Sociology, Department of
Date of this Version
2-26-2019
Document Type
Article
Citation
Presented at “Interviewers and Their Effects from a Total Survey Error Perspective Workshop,” University of Nebraska-Lincoln, February 26-28, 2019.
Abstract
Interviewers play a critical role in determining the quality of data collected in face-to-face surveys. Interviewers can have positive effects on recruiting sample members to participate, leading to higher response rates. Conversely, interviewers can have negative effects on the quality of measurement. The literature suggests that interviewers can bias answers when observable characteristics of the interviewer influence the respondent to answer questions a certain way. For example, the sex or race of interviewers may influence respondents’ answers about their own attitudes toward sex or race. However, it is more common for differences in interviewer behavior, such as how questions are asked or how answers are probed, to affect the variability of responses. These differences in interviewer characteristics and behaviors lead to answers that are clustered by the interviewer giving rise to a within interviewer correlation that inflates the estimated variability of survey statistics. The size of this increased variability or interviewer effect is often difficult to estimate in face-to-face surveys since standard estimation techniques assume interpenetrated designs that randomly assign interviewers to areas. Instead, multilevel models that control for respondent and area effects are often used to isolate interviewer effects from area effects in non-interpenetrated designs.
This study uses multilevel models to model interviewer effects in the National Health Interview Survey (NHIS), a large national survey of approximately 35,000 households conducted annually. The NHIS is an entirely interviewer-administered survey conducted primarily face-to-face with some telephone follow-up. Using 2017 data, we begin by estimating multilevel models to compute estimates of interviewer variance across a variety of questions in the NHIS. The goal is to determine the extent to which interviewer variance is present in NHIS estimates.
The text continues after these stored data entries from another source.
DFT results

crystal  symmetry  case  theory  remark  result  experiment
HfZrO4  P21/c  [001]–[010] shear strain: +1.12%  HSE06@PBE  -  computed smallest direct gap 5.755 eV  -
Pt6GeSi2  P31m  (0001) biaxial strain, ε = +2.25%  PBEsol  -  lattice constant a 6.746 Å  -
K4SrSe2F2  P4/mmm  -1.2% axial strain in the [001] direction  PBE+D3(BJ)  -  mean transverse strain 0.007 %  -
TaCo3  Pm-3m  at the lattice parameters of TaRu3  PW91  -  density of states within about 0.2 eV of the Fermi level 1.046 states/eV per atom; mean Fermi velocity 1.917 10⁵ m/s; spin polarisation near the Fermi level -93.58 %; shear modulus (Hill average) 52.48 GPa; Young's modulus (Hill average) 130.2 GPa; elastic constant C11 121.7 GPa  -
CdPbSb2  P-4m2  2 GPa  AM05  -  volume 34.6 Å³ per atom  -
CrHfCN  Cm  -  PBEsol  -  volume 10.2 Å³ per atom  -
CsBiNb2O7  P4/mmm  -  MACE-MPA-0 (machine-learned potential)  -  volume 16.3 Å³ per atom  -
W3NbS4Se4  P-6m2  -  PBE+D3(BJ)  -  energy of formation -0.80 eV per atom  -
TiMo  Pm-3m  -  r2SCAN  -  lattice constant a 3.153 Å; density 7.622 g/cm³; mean distance to the nearest neighbour 2.730 Å  -
GaAs  F-43m  at the lattice parameters of GaP  PBE0  -  computed smallest direct gap 2.576 eV  unstrained GaAs (zincblende, F-43m): band gap = 1.43 eV
Na6Se5O  P31m  at the lattice parameters of Na6S5O  PBE+D3(BJ)  doubtful  density of states within about 0.4 eV of the Fermi level 0.247 states/eV per atom  -
SnSiGe2  C2/m  +1% biaxial strain in the (001) plane  PET-OMat-S (machine-learned potential)  -  volume 26.1 Å³ per atom  -
InS  -  2D form  PBE0@PBE  -  ionization potential 7.22 eV  -
Mo3ReS5Se3  Cm  +1.2% biaxial strain in the (100) plane  GFN1-xTB (tight binding)  -  density of states within about 0.4 eV of the Fermi level 0.256 states/eV per atom  -
Ti3V3C2N4  C2/m  +2.4% biaxial strain in the (001) plane  PET-OMat-S (machine-learned potential)  -  volume 9.7 Å³ per atom  -
AgNbS3  R3c  -  MACE-MPA-0+D3(BJ) (machine-learned potential)  -  energy of formation -0.56 eV per atom  -
In5AlN4P2  Cm  -  PET-OMat-S (machine-learned potential)  without LO-TO splitting  top optical phonon 635 cm⁻¹  -
PbZrO3  Pnma  -  SevenNet-l3i5 (machine-learned potential)  -  energy relative to the Amm2 structure 1.22 meV/atom  -
Ti4InAlN2  P-6m2  (11-20) biaxial strain, ε = -1.2%  PBEsol  -  lattice constant a 2.988 Å; lattice constant c 13.56 Å; density 5.667 g/cm³; mean distance to the nearest neighbour 2.253 Å; shortest distance from Al to its first shell of neighbours 2.789 Å; longest distance from Al to its first shell of neighbours 3.032 Å  -
La2CuMn3Ge4  P-4m2  -  PBE  -  volume 19.0 Å³ per atom  -
PtPdGeSi  Pm  -  r2SCAN  -  density of states within about 0.2 eV of the Fermi level 0.274 states/eV per atom  -
CdZn3S4  P3m1  under uniaxial strain of +2.4% in the [1-100] direction, other dimensions fixed  PBEsol  -  computed band gap 1.44 eV  Cd0.25Zn0.75S (alloy, P63mc): band gap = 3.2 eV (film, optical absorption)
CdSiNSb  P3m1  -  PBEsol0  -  computed band gap 0.85 eV  -
Y2PF3  Cmmm  6 GPa  PBEsol  -  mean electron mass 0.85 electron masses  -
TiWO5  Amm2  -  PBE  -  volume 13.2 Å³ per atom  -
TiAs  P63/mmc  relaxed from P63/mmc  PET-OMat-S (machine-learned potential)  -  energy of formation -0.91 eV per atom  -
tetragonal PbTiO3  P4mm  +1.6% axial strain in the [001] direction  revPBE  -  volume 14.9 Å³ per atom  unstrained PbTiO3 (P4mm): volume = 12.66 Å³/atom (90 K, diffraction)
Cd2SSe  P4/mmm  under uniaxial strain of +1.6% in the [001] direction, other dimensions fixed  PBEsol+SOC  -  energy relative to the unstrained cell 2.124 meV/atom; uniaxial stress, positive in tension 1.953 GPa  -
SbGa7PAs7  Cm  -  PBE+D4  -  energy of formation -0.19 eV per atom  -
HfNb2CN2  Imm2  under uniaxial strain of +2.4% in the [010] direction, other dimensions fixed  PBE  -  computed band gap 0.00 eV  -
TaW4CN4  P-6m2  +1% biaxial strain in the (0001) plane  PBE  -  lattice constant a 2.934 Å; lattice constant c 14.30 Å; density 15.33 g/cm³; mean distance to the nearest neighbour 2.208 Å; shortest distance from Ta to its first shell of neighbours 2.234 Å; longest distance from Ta to its first shell of neighbours 2.234 Å  -
MoTe2  -  sheet, -1.6% uniaxial strain in its plane, at right angles to a shortest lattice vector  r2SCAN  -  ionization potential 5.04 eV  -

The analysis will include questions that vary by characteristics such as question sensitivity, question length, and response format. The models will include controls for Census demographics within areas to help separate interviewer effects from area effects. The next step in the analysis will attempt to understand the extent to which certain interviewer-level variables can explain the interviewer effects, including how much of the interviewer-level variance is explained by interviewer experience. We also include a measure of the interviewers’ cooperation rates to understand if differences in nonresponse error may explain some of the interviewer-level variance in key survey estimates. Finally, we will include interviewer-level variables such as average pace of the interview to understand how much of the variance may be explained by interviewer behavior. The overall goals of the paper are to 1) understand which questions on the NHIS are most vulnerable to interviewer effects, and 2) explain the relative impact of different potential causes of those effects.